ALGIERS - Boosted by the success of Islamists in neighboring countries, a leading Islamist party in Algeria plans to quit the ruling coalition and press for constitutional reforms.
"The circumstances that have seen the birth of the government coalition in 2002 are over, Bouguera Soltani, leader of the Islamist Movement for Society of Peace, told Reuters in an interview on Monday, December 26.
We need to find new ways to do politics."
Soltani said the MSP plans to quit the ruling coalition before the April parliamentary elections to push for constitutional reforms to limit the powers of the president.
"We are for a parliamentary system, not a presidential system as is the case now, he said.
And we will campaign to change the constitution."
The MSP's withdrawal from the coalition would not strip the government of its majority.
"The final decision belongs to the shura (advisory council) which should take it by the end of this month, Soltani said.

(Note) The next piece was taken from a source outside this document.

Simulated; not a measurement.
{"formula": "Sr3TeS2", "space_group": "Immm", "property": "band gap under pressure", "method": {"name": "r²SCAN+rVV10, from cells of slightly less and more volume with the shape and atoms relaxed, at 0 K", "program": "dft", "known_error": "In our tests of r²SCAN on nine mostly stiff crystals without moments, the gap's dE/d ln V was on average 1.0 eV from the measured one and its dE/dP 7 meV per GPa, though a soft crystal's error per GPa can be many times that."}, "notes": ["The slopes leave out spin–orbit coupling, which can change them.", "The remaining notes are on the crystal's structure and ground state.", "The gap in r²SCAN+rVV10 is typically 20 to 30% too narrow, by our tests.", "With spin–orbit coupling a gap in r²SCAN+rVV10 is usually too narrow, so it needn't be nearer the real one than the gap without."], "structure": {"cell": {"a": 4.384, "b": 6.296, "c": 13.246}, "sites": [["Sr", "2a", 0, 0, 0], ["Sr", "4i", 0, 0, 0.3176], ["Te", "2d", 0.5, 0, 0.5], ["S", "4j", 0.5, 0, 0.165]], "relaxed_in": "r²SCAN+rVV10", "starting_structure": "a calculated one from the Alexandria database"}, "values": {"gap_slope_with_pressure_meV_per_GPa": -55.3, "gap_slope_with_log_volume_eV": 2.56, "least_direct_gap_slope_with_log_volume_eV": 2.04, "hydrostatic_bulk_modulus_GPa": 46.2}, "ground_state": {"method": "r²SCAN+rVV10", "program": "dft", "energy_above_hull_meV_per_atom": 55, "band_gap_eV": 2.18, "band_gap_with_spin_orbit_eV": 2.08, "magnetic_order": "none"}, "notes_on_the_results": {"notes": ["With 2% less and more volume (steps of 0.02 in ln V), and the shape and atoms relaxed, the pressure changes by +0.96 and −0.88 GPa, which is a bulk modulus of 46.2 GPa. Each 1% of volume changes a by 0.32%, b by 0.35% and c by 0.33%.", "The r²SCAN+rVV10 gap changes by −52 meV when squeezed and by +50 meV when stretched, so dE/d ln V is 2.56 eV and dE/dP is −55.3 meV per GPa.", "The least direct gap changes by −42 meV when squeezed and by +40 meV when stretched, so its dE/d ln V is 2.04 eV and its dE/dP is −44.1 meV per GPa."]}, "run_times": {"this_property": ["r²SCAN+rVV10 relaxation in a fixed cell, 6 runs (6 atoms, 192 k-points): from 5 s to 16 s (both of those: 3 steps) on 16 vCPUs, summing to 56 s.", "r²SCAN+rVV10 single point with band energies, 3 runs (6 atoms, 48 k-points, bands at 46 k-points): 9 to 11 s each on 4 vCPUs (Intel Xeon), summing to 29 s.", "Together these used 17 vCPU-minutes."]}}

Personally I am with those who support the idea to leave the government and the majority is with me."
The Islamist party has a big following among conservative Algerians - a large part of the population.
Formerly known as the Movement for an Islamist Society, the MSP was founded in 1990 by Algerian members of the Muslim Brotherhood and has been in the government coalition since 2004.

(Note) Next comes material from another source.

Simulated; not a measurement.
{"formula": "Zr3Pd4P4", "space_group": "Pm", "property": "electric field gradients and quadrupole couplings", "method": {"name": "r²SCAN", "program": "dft", "known_error": "In our tests on 74 crystals, 83 quadrupole couplings of various elements lay typically 10% from the measured ones, and within 25% four times in five, though small ones can be far off."}, "notes": ["The gradients are for atoms at rest. Vzz is the tensor's principal value of largest size. A coupling is the size of eQVzz/h, for the isotope's tabulated quadrupole moment Q (Stone, IAEA, INDC(NDS)-0833, 2021). A site's number counts its element's sites in the structure's order."], "caution": "Some of these results are doubtful; see the notes after them.", "structure": {"cell": {"a": 6.529, "b": 3.813, "c": 7.462, "beta": 90.28}, "sites": [["Zr", "1a", 0, 0, 0], ["Zr", "1a", 0.4964, 0, 0.1473], ["Zr", "1b", 0.5645, 0.5, 0.5168], ["Pd", "1a", 0.3859, 0, 0.7678], ["Pd", "1a", 0.887, 0, 0.3948], ["Pd", "1b", 0.1787, 0.5, 0.2771], ["Pd", "1b", 0.6758, 0.5, 0.8894], ["P", "1a", 0.284, 0, 0.4551], ["P", "1a", 0.7925, 0, 0.7044], ["P", "1b", 0.2788, 0.5, 0.9574], ["P", "1b", 0.7868, 0.5, 0.2045]], "relaxed_in": "r²SCAN", "starting_structure": "a guess, made by putting other elements into a known structure and scaling its cell"}, "values": {"sites": {"Zr1": {"Vzz_1e21_V_per_m2": -2.79, "asymmetry": 0.07, "Vzz_axis": "at 14° to its shortest bond (to P)", "isotope": "91Zr", "quadrupole_coupling_size_MHz": 11.9, "highest_NQR_line_MHz": 3.55}, "Zr2": {"Vzz_1e21_V_per_m2": -2.87, "asymmetry": 0.18, "Vzz_axis": "at 25° to its shortest bond (to P)", "isotope": "91Zr", "quadrupole_coupling_size_MHz": 12.2, "highest_NQR_line_MHz": 3.64}, "Zr3": {"Vzz_1e21_V_per_m2": 4.98, "asymmetry": 0.76, "Vzz_axis": "at 55° to its shortest bond (to P)", "isotope": "91Zr", "quadrupole_coupling_size_MHz": 21.2, "highest_NQR_line_MHz": 5.83}, "Pd1": {"Vzz_1e21_V_per_m2": null}, "Pd2": {"Vzz_1e21_V_per_m2": null}, "Pd3": {"Vzz_1e21_V_per_m2": null}, "Pd4": {"Vzz_1e21_V_per_m2": null}, "P1": {"Vzz_1e21_V_per_m2": 1.34, "asymmetry": 0.17}, "P2": {"Vzz_1e21_V_per_m2": -6.48, "asymmetry": 0.73}, "P3": {"Vzz_1e21_V_per_m2": 5.55, "asymmetry": 0.24}, "P4": {"Vzz_1e21_V_per_m2": 2.83, "asymmetry": 0.2}}}, "ground_state": {"method": "r²SCAN", "program": "dft", "energy_above_hull_meV_per_atom": 12, "magnetic_order": "none"}, "notes_on_the_results": {"notes": ["In 10²¹ V/m², Vzz comes out as −4.71 (asymmetry 0.11) at Pd1, −4.33 (asymmetry 0.27) at Pd2, −2.4 (asymmetry 0.97) at Pd3 and +3.61 (asymmetry 0.08) at Pd4. That isn't given as a value, since it's what is left of large parts that cancel, on which our codes have disagreed.", "At P1, P2, P3 and P4, a coarser mesh of k-points may change the gradient by up to a quarter, or by 0.04 × 10²¹ V/m² where it is small.", "Where the asymmetry is near 1, Vzz's sign and axis say little."]}, "run_times": {"this_property": ["r²SCAN single point with electric field gradients, 2 runs (11 atoms): 19 s (480 k-points) and 37 s (1,008 k-points) on 16 vCPUs (AMD EPYC)."]}}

The party condemned a coup in 1992 that forced the cancellation of an election that the Islamic Salvation Front was poised to win.
The MSP did not join the resulting uprising that evolved into a decade-long civil war in which 200,000 people were killed.
The Islamist leader suspects that incumbent president Abdelaziz Bouteflika is serious about reforms.
"The regime is not serious when it talks about political reforms, Soltani told Reuters.
It continues to rule the country as it has always done... People continue to believe that the ballot is not the way for change.
Algeria, a major gas supplier to Europe and a Western ally, has managed to avoid a spillover from other Arab revolts despite riots over wages and high prices in early 2011.
To help contain the revolt, Bouteflika ended 19 years of emergency laws imposed to quell the civil strife.
He has also promised reforms that include allowing new political parties, liberalizing the media and amending the constitution.
"Without serious reforms, the social front will remain unstable," Soltani said.
The Islamist leader urged Bouteflika to introduce tougher laws against fraud which he said has tainted most previous polls.
"Perpetrators of fraud must be jailed immediately".
Islamist parties have swept polls in Tunisia and Egypt following the downfall of their long-standing presidents. Islamists also emerged biggest winners in Morocco.
The MSP leader believes that an election victory by an Islamist party in Algeria would be a real test of Islamic policies."In 50 years of independence, we have tried socialism and liberalism, but never Islamism. Let's try it and see if it will work," Soltani said.